Private-sector borrowing as a proportion of gross domestic product will reach 77 per cent by the end of this year in seven large developing nations, Fitch Ratings said in a report Wednesday. Such liabilities have exceeded government debt levels, exposing their economies and financial systems to "downside risks," analysts Ed Parker and James McCormack said.
The countries - Brazil, Russia, India, Indonesia, South Africa, Turkey and Mexico - are seeing an increase in their private-debt burden in 2015 because of currency depreciation, according to the report. That could weigh on their governments' credit rating through weaker GDP growth, worsening budget deficits, pressure on foreign-currency reserves or further exchange-rate fluctuations, Fitch said.
"Private-sector debt has often migrated to sovereign balance sheets in past financial crises," the analysts wrote. "A stress situation could feed through to pressure on sovereign creditworthiness." Among the countries studied by Fitch, Brazil had the highest proportion of private borrowings relative to GDP, at 93 per cent, and Mexico had the lowest, at 47 per cent. The increase between 2005 and 2014 was also the greatest in Brazil. The challenges facing the South American country will eventually confront others, the report said.

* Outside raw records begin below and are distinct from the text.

Relaxed surfaces of Rh2MnPb (Fm-3m)

Miller indices refer to the conventional cell with roughly a = 6.3 Å. A slab's termination, or an adsorbate's site, needn't be the most stable one. Unless it was free, the lattice is the bulk crystal's, which may come from another functional.

A (110) slab (5 Mn, 5 Pb and 10 Rh atoms, net moment 24 μB), relaxed in r2SCAN:
20
Lattice="4.4952 0 0 0 6.3572 0 0 0 23.4104" pbc="T T F"
Pb 0 3.179 6.917
Mn 0 0 7.242
Rh 2.248 1.651 7.393
Rh 2.248 4.706 7.393
Rh 0 1.622 9.44
Rh 0 4.736 9.44
Pb 2.248 0 9.485
Mn 2.248 3.179 9.466
Mn 0 0 11.705
Rh 2.248 1.593 11.705
Pb 0 3.179 11.705
Rh 2.248 4.764 11.705
Pb 2.248 0 13.925
Mn 2.248 3.179 13.944
Rh 0 1.622 13.971
Rh 0 4.736 13.971
Rh 2.248 1.651 16.018
Rh 2.248 4.706 16.018
Mn 0 0 16.169
Pb 0 3.179 16.493

A (331) slab (16 Mn, 16 Pb and 32 Rh atoms, net moment 76.7 μB), relaxed in r2SCAN:
64
Lattice="8.9904 0 0 2.2476 9.7971 0 0 0 26.0875" pbc="T T F"
Mn 2.247 9.56 7.42
Pb 2.252 6.426 7.578
Pb 6.737 6.648 7.738
Rh 4.375 8.035 7.867
Rh 9.111 8.033 7.871
Rh 4.508 5.182 8.512
Rh 8.975 5.192 8.49
Mn 2.227 3.624 8.713
Mn 6.759 3.652 8.686
Rh 8.991 1.998 9.144
Pb 2.324 0.563 9.162
Pb 6.663 0.568 9.151
Rh 4.492 2.173 9.217
Rh 6.744 8.744 9.736
Rh 2.248 8.733 9.822
Mn 4.481 7.215 10.19
Mn 9.005 7.206 10.193
Rh 2.238 5.697 10.51
Rh 6.752 5.696 10.498
Pb 8.992 4.11 10.889
Pb 4.494 4.17 10.946
Rh 2.247 2.538 11.226
Rh 6.744 2.548 11.197
Mn 4.491 1.003 11.561
Mn 8.995 1 11.557
Rh 4.487 9.312 11.897
Rh 8.998 9.316 11.88
Pb 2.239 7.753 12.348
Pb 6.751 7.779 12.292
Rh 4.505 6.244 12.705
Rh 8.982 6.202 12.7
Mn 2.24 4.639 13.044
Mn 6.75 4.642 13.044
Rh 4.486 3.037 13.383
Rh 8.999 3.079 13.387
Pb 6.751 1.529 13.74
Pb 2.239 1.503 13.795
Rh 2.24 9.762 14.208
Rh 6.751 9.767 14.191
Mn 4.5 8.278 14.527
Mn 8.986 8.281 14.53
Rh 2.247 6.734 14.89
Rh 6.743 6.744 14.862
Pb 4.496 5.112 15.141
Pb 8.989 5.171 15.198
Rh 2.238 3.585 15.59
Rh 6.752 3.584 15.578
Mn 4.509 2.067 15.897
Mn 8.976 2.076 15.895
Rh 6.742 0.548 16.265
Rh 2.247 0.537 16.352
Rh 4.498 7.109 16.871
Rh 8.99 7.284 16.944
Pb 2.327 8.714 16.937
Pb 6.666 8.718 16.925
Mn 2.231 5.63 17.402
Mn 6.763 5.658 17.375
Rh 4.482 4.1 17.575
Rh 9.006 4.089 17.597
Rh 4.615 1.247 18.221
Rh 8.87 1.249 18.216
Pb 2.253 2.633 18.35
Pb 6.739 2.856 18.51
Mn 8.991 9.519 18.667

A (111) slab (6 Mn, 6 Pb and 12 Rh atoms, net moment 28.1 μB), relaxed in r2SCAN:
24
Lattice="4.4952 0 0 0 7.7859 0 0 0 25.431" pbc="T T F"
Mn 0 7.783 7.45
Rh 0 2.507 8.423
Rh 2.248 6.566 8.396
Pb 0 5.124 8.822
Pb 2.248 1.36 8.952
Rh 2.248 3.939 9.98
Rh 0 7.76 10.018
Mn 0 2.603 10.943
Mn 2.248 6.485 10.923
Rh 0 5.196 11.731
Rh 2.248 1.291 11.769
Pb 0 0 12.715
Pb 2.248 3.893 12.715
Rh 0 2.59 13.7
Rh 2.248 6.495 13.662
Mn 2.248 1.301 14.508
Mn 0 5.183 14.488
Rh 0 0.026 15.413
Rh 2.248 3.847 15.451
Pb 2.248 6.426 16.479
Pb 0 2.662 16.608
Rh 2.248 1.22 17.035
Rh 0 5.278 17.008
Mn 0 0.003 17.981

A (211) slab (8 Mn, 8 Pb and 16 Rh atoms, net moment 38.4 μB), relaxed in r2SCAN:
32
Lattice="4.4952 0 0 0 11.011 0 0 0 23.5036" pbc="T T F"
Pb 2.248 9.263 7.084
Mn 2.248 3.619 7.347
Rh 2.248 0.925 7.438
Rh 2.248 6.626 7.525
Pb 0 5.492 8.254
Mn 0 0.03 8.446
Rh 0 2.766 8.55
Rh 0 8.329 8.534
Rh 2.248 4.639 9.79
Rh 2.248 10.095 9.809
Pb 2.248 1.855 9.885
Mn 2.248 7.393 9.87
Rh 0 6.375 11.037
Rh 0 0.859 11.109
Mn 0 3.7 11.056
Pb 0 9.143 11.098
Rh 2.248 2.811 12.395
Pb 2.248 5.538 12.406
Mn 2.248 10.981 12.447
Rh 2.248 8.307 12.466
Pb 0 1.815 13.619
Mn 0 7.289 13.634
Rh 0 4.587 13.694
Rh 0 10.042 13.713
Rh 2.248 0.904 14.954
Rh 2.248 6.352 14.97
Mn 2.248 3.641 15.058
Pb 2.248 9.189 15.249
Rh 0 8.055 15.978
Rh 0 2.745 16.066
Mn 0 0.051 16.156
Pb 0 5.418 16.419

Of the seven countries studied, all except Mexico have either BBB- or BBB with a negative outlook and are therefore close to the junk-rating threshold, according to Fitch. Domestic banks in these nations were the primary source of lending, it said.
"They would face risks of increased non-performing loans, weaker profitability and potentially the need for recapitalization in the event of a systemic crisis affecting corporates or households." China was excluded from the group because its data would skew overall figures for emerging markets, it said.